Homer also used the camera as most everyone does: to create visual souvenirs of travel and daily life. It’s just that he had rather a better eye. The show includes six circular blowups of Kodak snapshots he took on travels to Florida and Quebec.
Photography, per se, is largely incidental to the show. Thematically, its concerns are how different media dictate different imperatives, the way those imperatives can alter the visual treatment of similar subject matter, and the differing effects that reproducibility can have — not just with photographs but also prints and illustration.
If that sounds a bit dry, even rarefied, the average museumgoer will find ample compensation in the fact that these themes provide a framework for what is, in effect, a career retrospective of one of the most justly cherished American artists.
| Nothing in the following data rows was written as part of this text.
Sr1 0.00498 0.00035 -0.00009
Sr2 -0.01233 -0.00021 -0.00122
Sn1 0.00078 0.00136 0.00915

O11 moved by 0.00025 0.01500 -0.00001
B1 -0.01246 -0.01461 -0.00117
B2 0.00338 0.05262 -0.00069
B3 -0.00342 0.05181 -0.00793
B4 0.00316 -0.00051 0.00133
B5 -0.01001 0.00537 -0.00540
B6 0.00030 -0.00260 0.00546
B7 0.00137 0.00139 0.00103
B8 -0.00362 0.06141 0.00486
B9 -0.00325 -0.00988 -0.00041
B10 0.00117 -0.00537 0.00299
B11 -0.00017 -0.01156 0.01039
B12 0.00296 -0.00092 0.00618
O1 -0.00069 0.00756 -0.00531
O2 -0.00073 0.00536 0.00027
O3 0.00409 -0.00057 -0.00158
O4 -0.00080 0.00122 -0.00401
O5 -0.00002 0.04259 0.04236
O6 0.05067 0.02442 -0.01932
O7 -0.04011 0.01955 -0.01371
O8 0.00021 -0.00348 0.00175
O9 -0.00234 -0.00304 -0.01472
O10 -0.01737 -0.00322 0.03472
O11 0.01572 -0.20607 -0.02853
O12 -0.00047 0.00006 0.00051
O13 0.00348 0.00289 -0.00441
O14 -0.00215 -0.00802 -0.00371
O15 0.03132 0.00276 0.02033
O16 0.00458 -0.00841 -0.00729
O17 -0.01973 0.00319 -0.00297
O18 -0.00111 0.00043 -0.00278
O19 0.00044 0.01203 -0.00151
O20 -0.00080 0.00394 0.00029
O21 -0.00037 0.00219 0.00230
Sr1 -0.00098 0.00152 -0.00342
Sr2 -0.00187 -0.02164 -0.00102
Sn1 -0.00035 -0.00247 -0.00489

O11 moved by -0.00025 -0.01500 0.00001
B1 0.00954 0.01490 0.00109
B2 -0.00305 -0.05600 -0.00177
B3 0.00207 -0.05094 0.00324
B4 -0.00263 0.00007 0.00019
B5 0.00668 -0.01022 0.00581
B6 -0.00078 0.00036 -0.00376
B7 0.00141 0.00430 -0.00070
B8 0.00664 -0.06026 -0.00517
B9 0.00009 0.01014 0.00107
B10 0.00102 0.00230 0.00026
B11 -0.00089 0.01100 -0.01078
B12 0.00268 0.00007 -0.00569
O1 -0.00075 -0.01114 0.00545
O2 0.00315 -0.00471 -0.00179
O3 0.00006 -0.00350 -0.00243
O4 -0.00048 0.00047 0.00471
O5 -0.00068 -0.04223 -0.04446
O6 -0.04994 -0.02105 0.02169
O7 0.04137 -0.01792 0.01806
O8 0.00024 0.00206 -0.00330
O9 0.00306 0.00451 0.01238
O10 0.02314 -0.00005 -0.03511
O11 -0.01728 0.20624 0.03349
O12 -0.00133 0.00131 -0.00109
O13 0.00130 -0.00634 0.00104
O14 0.00221 0.01075 0.00831
O15 -0.03266 -0.00611 -0.02007
O16 -0.00437 0.01173 0.00856
O17 0.02083 -0.00282 0.00121
O18 -0.00053 -0.00022 0.00051
O19 -0.00047 -0.00913 -0.00240
O20 -0.00124 -0.00156 0.00148
O21 0.00151 -0.00098 0.00310
Sr1 -0.00362 0.00006 0.00298
Sr2 -0.00239 0.02303 -0.00135
Sn1 -0.00389 0.00183 0.00521

O11 moved by 0.00479 0.00293 0.01391
B1 -0.01240 -0.01059 -0.01270
B2 0.02849 0.00831 0.09083
B3 0.03693 -0.00280 0.01556
B4 0.00249 0.00306 -0.00773
B5 0.00001 -0.00572 -0.02091
B6 0.00351 0.01298 0.00276
B7 0.00237 0.00138 -0.01055
B8 0.02525 0.00508 0.08983
B9 -0.01292 -0.00306 0.02637
B10 -0.01212 0.00970 -0.01327
B11 -0.01115 0.00138 -0.00528
B12 -0.00957 0.01564 0.00635
O1 0.00157 -0.00520 -0.00051
O2 -0.00017 0.00167 0.00741
O3 0.00881 -0.00179 0.01420
O4 0.00357 -0.00048 0.00310
O5 -0.00299 0.05335 0.03286
O6 0.01338 0.00969 -0.01746
O7 0.02255 -0.01847 -0.00156
O8 -0.00315 -0.00464 0.00815
O9 0.02300 -0.02108 0.05653
O10 -0.04943 0.01986 0.05725
O11 -0.16155 -0.05791 -0.43560
O12 0.00045 0.00649 0.00898
O13 0.00236 -0.00426 -0.01119
O14 0.03678 -0.01039 0.08019
O15 0.06312 0.03173 0.02451
O16 -0.03280 -0.00764 0.03233
O17 0.03179 -0.01247 -0.01651
O18 0.00063 -0.00359 0.00387
O19 0.00305 0.00359 -0.00380
O20 -0.00184 -0.00160 0.00586
O21 0.00002 0.00080 0.00639
Sr1 -0.00308 -0.00305 0.00025
Sr2 0.00090 -0.00345 0.00954
Sn1 0.00218 -0.00656 -0.02603

O11 moved by -0.00479 -0.00293 -0.01391
B1 0.00953 0.01092 0.01260
B2 -0.02863 -0.01269 -0.09335
B3 -0.03749 0.00027 -0.03163
B4 -0.00196 -0.00350 0.00928
B5 -0.00304 0.00070 0.02147
B6 -0.00405 -0.01535 -0.00112
B7 0.00047 0.00429 0.01091
B8 -0.01279 -0.00692 -0.08248
B9 0.00963 0.00329 -0.02549
B10 0.01405 -0.01263 0.01649
B11 0.00990 -0.00209 0.00506
B12 0.01532 -0.01664 -0.00621
O1 -0.00294 0.00148 0.00089
O2 0.00259 -0.00102 -0.00894
O3 -0.00458 -0.00230 -0.01804
O4 -0.00479 0.00217 -0.00247
O5 0.00237 -0.05321 -0.03438
O6 -0.01115 -0.00570 0.01946
O7 -0.02200 0.02013 0.00556
O8 0.00356 0.00325 -0.00973
O9 -0.02166 0.02166 -0.05690
O10 0.05424 -0.02251 -0.05754
O11 0.14905 0.06470 0.44459
O12 -0.00231 -0.00511 -0.00961
O13 0.00235 0.00076 0.00790
O14 -0.03810 0.01349 -0.07828
O15 -0.06338 -0.03437 -0.02413
O16 0.03355 0.01106 -0.03143
O17 -0.03025 0.01291 0.01503
O18 -0.00228 0.00385 -0.00609
O19 -0.00300 -0.00057 -0.00016
O20 -0.00019 0.00393 -0.00411
O21 0.00112 0.00042 -0.00104
Sr1 -0.00155 0.00467 -0.00076
Sr2 -0.00509 0.00468 -0.01181
Sn1 -0.00648 0.00591 0.02646

O12 moved by 0.01500 0.00001 0.00001
B1 -0.00560 0.00145 -0.00348
B2 0.00284 -0.00621 -0.01026
B3 -0.00586 0.00147 -0.00402
B4 -0.01725 -0.00585 0.00470
B5 0.08914 0.02135 0.02609
B6 -0.00065 -0.00002 0.00328
B7 0.07081 -0.00064 0.00721
B8 0.00261 0.00266 0.00279
B9 -0.00377 -0.00040 0.00377
B10 -0.00371 -0.00966 0.00458
B11 -0.00336 -0.00305 -0.00026
B12 0.00835 -0.00436 -0.00160
O1 -0.00150 -0.00170 0.00088
O2 0.00647 0.00231 -0.00350
O3 0.00863 -0.00791 0.00285
O4 0.00795 0.00136 0.00064
O5 0.00119 0.00011 0.00029
O6 0.00213 0.00509 0.00286
O7 0.00114 0.00044 0.00156
O8 0.03009 0.05050 -0.00241
O9 -0.00900 -0.00772 -0.00883
O10 0.02687 0.01594 0.04628
O11 -0.00169 0.00091 0.00322
O12 -0.22537 -0.07285 -0.09223
O13 0.00207 -0.00139 -0.00310
O14 0.00704 0.00377 0.01283
O15 0.00234 -0.00209 -0.00296
O16 0.00518 0.00150 0.00030
O17 0.00193 -0.00054 0.00221
O18 -0.01110 -0.00267 -0.00399
O19 0.00207 0.00381 -0.00576
O20 0.01579 0.05448 -0.00543
O21 0.02623 -0.04051 0.00975
Sr1 0.00203 -0.00016 0.00415
Sr2 0.00164 0.00073 -0.00123
Sn1 -0.03565 -0.00022 0.00883

O12 moved by -0.01500 -0.00001 -0.00001
B1 0.00272 -0.00112 0.00338
B2 -0.00280 0.00238 0.00814
B3 0.00431 -0.00098 0.00044
B4 0.01779 0.00545 -0.00315
B5 -0.09237 -0.03023 -0.02806
B6 -0.00005 -0.00238 -0.00155
B7 -0.06636 0.00545 -0.00674
B8 0.00038 -0.00215 -0.00284
B9 0.00063 0.00059 -0.00300
B10 0.00586 0.00675 -0.00137
B11 0.00236 0.00243 -0.00015
B12 -0.00254 0.00333 0.00219
O1 0.00012 -0.00199 -0.00062
O2 -0.00404 -0.00161 0.00200
O3 -0.00440 0.00366 -0.00674
O4 -0.00924 0.00032 0.00007
O5 -0.00210 0.00085 -0.00128
O6 -0.00070 -0.00168 -0.00074
O7 -0.00064 0.00136 0.00259
O8 -0.02974 -0.05280 0.00093
O9 0.00986 0.00903 0.00658
O10 -0.02089 -0.01929 -0.04767
O11 0.00081 0.00001 -0.00045
O12 0.22044 0.07953 0.09538
O13 0.00265 -0.00206 -0.00028
O14 -0.00705 -0.00085 -0.00818
O15 -0.00394 -0.00119 0.00299
O16 -0.00482 0.00196 0.00091
O17 -0.00064 0.00099 -0.00398
O18 0.00949 0.00249 0.00132
O19 -0.00211 -0.00087 0.00177
O20 -0.01788 -0.05152 0.00698
O21 -0.02487 0.04228 -0.00461
Sr1 -0.00667 0.00176 -0.00459
Sr2 -0.00595 0.00048 -0.00115
Sn1 0.03240 -0.00044 -0.00855

O12 moved by 0.00025 0.01500 -0.00001
B1 -0.00021 -0.00388 0.00544
B2 -0.00178 -0.00568 -0.01166
B3 -0.00252 0.00277 -0.00617
B4 0.00015 -0.03542 -0.01226
B5 0.03758 0.12262 0.04718
B6 0.01748 -0.00061 -0.00568
B7 -0.01715 0.21992 0.01360
B8 0.00863 0.00809 -0.01524
B9 -0.00237 0.00266 -0.00329
B10 0.00747 -0.03949 0.00825
B11 0.00145 -0.00400 0.00419
B12 -0.00998 0.00211 -0.01377
O1 0.00321 0.00149 0.00091
O2 -0.00197 0.00861 -0.00263
O3 -0.01081 0.01762 -0.00786
O4 0.00202 0.00994 -0.00020
O5 0.00046 0.00052 -0.00089
O6 0.00100 0.00451 0.00093
O7 -0.00444 0.00327 0.00579
O8 0.06196 0.08186 -0.00153
O9 -0.02146 0.06255 0.03991
O10 0.02003 -0.00513 0.02614
O11 -0.00027 -0.00012 0.00773
O12 -0.07413 -0.67583 -0.14133
O13 -0.00033 -0.00012 0.00472
O14 0.00656 -0.00319 0.00850
O15 -0.00396 -0.00693 0.00087
O16 -0.00294 -0.00265 0.00250
O17 0.00275 -0.00216 0.00664
O18 -0.01032 0.04076 0.04852
O19 -0.00010 0.00113 -0.00284
O20 0.05638 0.10719 -0.01797
O21 -0.04879 0.06570 -0.00627
Sr1 -0.00259 0.00190 0.00746
Sr2 -0.00170 -0.00136 0.00521
Sn1 -0.00927 0.02133 0.00508

O12 moved by -0.00025 -0.01500 0.00001
B1 -0.00271 0.00412 -0.00562
B2 0.00180 0.00170 0.00935
B3 0.00096 -0.00238 0.00259
B4 0.00015 0.03486 0.01377
B5 -0.04932 -0.13992 -0.05620
B6 -0.01778 -0.00160 0.00726
B7 0.01621 -0.18398 -0.00939
B8 -0.00569 -0.00780 0.01533
B9 -0.00081 -0.00237 0.00391
B10 -0.00529 0.03634 -0.00513
B11 -0.00251 0.00345 -0.00448
B12 0.01543 -0.00289 0.01405
O1 -0.00451 -0.00518 -0.00058
O2 0.00434 -0.00796 0.00121
O3 0.01528 -0.02191 0.00418
O4 -0.00324 -0.00817 0.00079
O5 -0.00135 0.00052 -0.00008
O6 0.00047 -0.00099 0.00120
O7 0.00500 -0.00145 -0.00173
O8 -0.06301 -0.08452 -0.00007
O9 0.02264 -0.06233 -0.04336
O10 -0.01364 0.00274 -0.02585
O11 -0.00067 0.00111 -0.00494
O12 0.08441 0.65689 0.14647
O13 0.00498 -0.00334 -0.00791
O14 -0.00673 0.00586 -0.00425
O15 0.00228 0.00370 -0.00068
O16 0.00325 0.00597 -0.00144
O17 -0.00140 0.00255 -0.00823
O18 0.00840 -0.03972 -0.04940
O19 0.00008 0.00170 -0.00105
O20 -0.05668 -0.10200 0.01902
O21 0.04895 -0.06347 0.01132
Sr1 -0.00208 -0.00051 -0.00773
Sr2 -0.00255 0.00265 -0.00748
Sn1 0.00535 -0.02168 -0.00482

O12 moved by 0.00479 0.00293 0.01391
B1 -0.00358 -0.00089 0.00092
B2 0.00358 -0.01039 -0.02432
B3 -0.00454 0.00528 -0.01117
B4 -0.00535 -0.00900 0.00428
B5 0.06875 0.07243 0.10622
B6 0.01421 -0.00397 -0.00492
B7 0.02484 0.05419 0.07013
B8 0.00579 0.00111 -0.01196
B9 -0.00263 0.00430 -0.00784
B10 0.00612 -0.01325 0.01310
B11 -0.00183 -0.00301 0.00058
B12 -0.00337 -0.00346 -0.01653
O1 0.00296 0.00079 0.00366
O2 0.00149 0.00387 -0.00526
O3 0.00468 -0.00681 -0.00718
O4 0.00172 0.00309 -0.00206
O5 0.00004 -0.00070 0.00138
O6 0.00262 0.00771 0.00597
O7 -0.00277 0.00294 0.00692
O8 0.01893 0.02562 -0.01634
O9 -0.01651 0.04221 0.01660
O10 0.05322 0.02924 0.07007
O11 -0.00167 0.00124 0.01263
O12 -0.16949 -0.27806 -0.26442
O13 -0.00006 -0.00181 0.00728
O14 0.01755 0.00338 0.02052
O15 -0.00661 -0.00458 0.00487
O16 -0.00386 0.00042 0.00452
O17 0.00208 -0.00223 0.01248
O18 -0.01115 0.04760 0.03386
O19 0.00133 0.00196 -0.00219
O20 0.01065 0.03051 -0.01999
O21 0.00752 -0.01526 -0.00909
Sr1 0.00106 0.00381 -0.00253
Sr2 -0.00117 0.00497 -0.01052
Sn1 -0.01452 0.00669 0.02037

O12 moved by -0.00479 -0.00293 -0.01391
B1 0.00067 0.00123 -0.00088
B2 -0.00372 0.00668 0.02240
B3 0.00285 -0.00474 0.00767
B4 0.00573 0.00877 -0.00258
B5 -0.07884 -0.09050 -0.11224
B6 -0.01472 0.00165 0.00670
B7 -0.02196 -0.04735 -0.06958
B8 -0.00292 -0.00065 0.01205
B9 -0.00049 -0.00418 0.00856
B10 -0.00408 0.01058 -0.01014
B11 0.00085 0.00247 -0.00113
B12 0.00912 0.00238 0.01711
O1 -0.00428 -0.00442 -0.00343
O2 0.00091 -0.00322 0.00367
O3 -0.00058 0.00272 0.00314
O4 -0.00295 -0.00148 0.00287
O5 -0.00094 0.00163 -0.00243
O6 -0.00121 -0.00443 -0.00385
O7 0.00332 -0.00116 -0.00278
O8 -0.01839 -0.02684 0.01513
O9 0.01779 -0.04202 -0.01914
O10 -0.04936 -0.03335 -0.07283
O11 0.00086 -0.00033 -0.00989
O12 0.17600 0.29369 0.27092
O13 0.00473 -0.00167 -0.01062
O14 -0.01709 -0.00039 -0.01547
O15 0.00505 0.00136 -0.00478
O16 0.00426 0.00299 -0.00349
O17 -0.00082 0.00273 -0.01435
O18 0.00916 -0.04630 -0.03565
O19 -0.00138 0.00097 -0.00165
O20 -0.01329 -0.02906 0.02156
O21 -0.00599 0.01588 0.01463
Sr1 -0.00572 -0.00239 0.00252
Sr2 -0.00313 -0.00385 0.00814
Sn1 0.01057 -0.00747 -0.02017

O13 moved by 0.01500 0.00001 0.00001
B1 -0.01343 0.00307 -0.00304
B2 -0.01271 0.00584 -0.01399
B3 -0.01058 0.00187 0.00151
B4 0.00778 0.00269 -0.01071
B5 -0.00143 -0.00027 -0.00159
B6 0.07218 -0.00181 0.01118
B7 0.00432 0.00349 0.01050
B8 0.00323 -0.00102 0.00156
B9 0.11530 -0.03336 0.07047
B10 0.00046 -0.00256 -0.00044
B11 0.00298 -0.01412 -0.00345
B12 -0.01361 -0.00342 0.01134
O1 0.01781 0.00155 -0.00016
O2 0.01009 -0.00284 0.04526
O3 0.00474 -0.00295 0.00058
O4 -0.00054 0.00291 0.00705
O5 0.00806 -0.01168 0.00277
O6 0.00413 -0.00154 0.00330
O7 -0.00366 0.00273 0.00151
O8 -0.00210 -0.00318 0.00114
O9 0.00028 -0.00031 -0.00043
O10 0.00562 -0.00154 0.00313
O11 0.00730 0.00138 -0.00146
O12 -0.00118 -0.00195 -0.00219
O13 -0.27188 0.07222 -0.15628
O14 0.00708 -0.00171 0.00104
O15 -0.01567 -0.00052 -0.00735
O16 -0.00642 0.02951 0.01756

“Winslow Homer and the Camera,” which was curated by museum co-director Frank H. Goodyear III and Bowdoin art history professor Dana E. Byrd, includes more than 130 items. The show’s ambitiousness is indicated by those items coming from 26 institutions, with the lion’s share drawn from Bowdoin’s very extensive holdings.
In addition to photographs by and of Homer, there are paintings, watercolors, prints, and drawings. The cameras are among a number of personal possessions on display: a walking stick, a watercolor box, Homer’s Civil War press pass, a fishing net, a knapsack, a family photo album. There’s nothing dry or rarefied about those — or the five (excellent) watercolors by his mother. Homer’s work has an inherent modesty and plainspokenness. Those qualities are part of its appeal. Yet they can also make his art seem reticent, even distant. These objects, along with the several photographs of Homer, go a long way toward collapsing that distance.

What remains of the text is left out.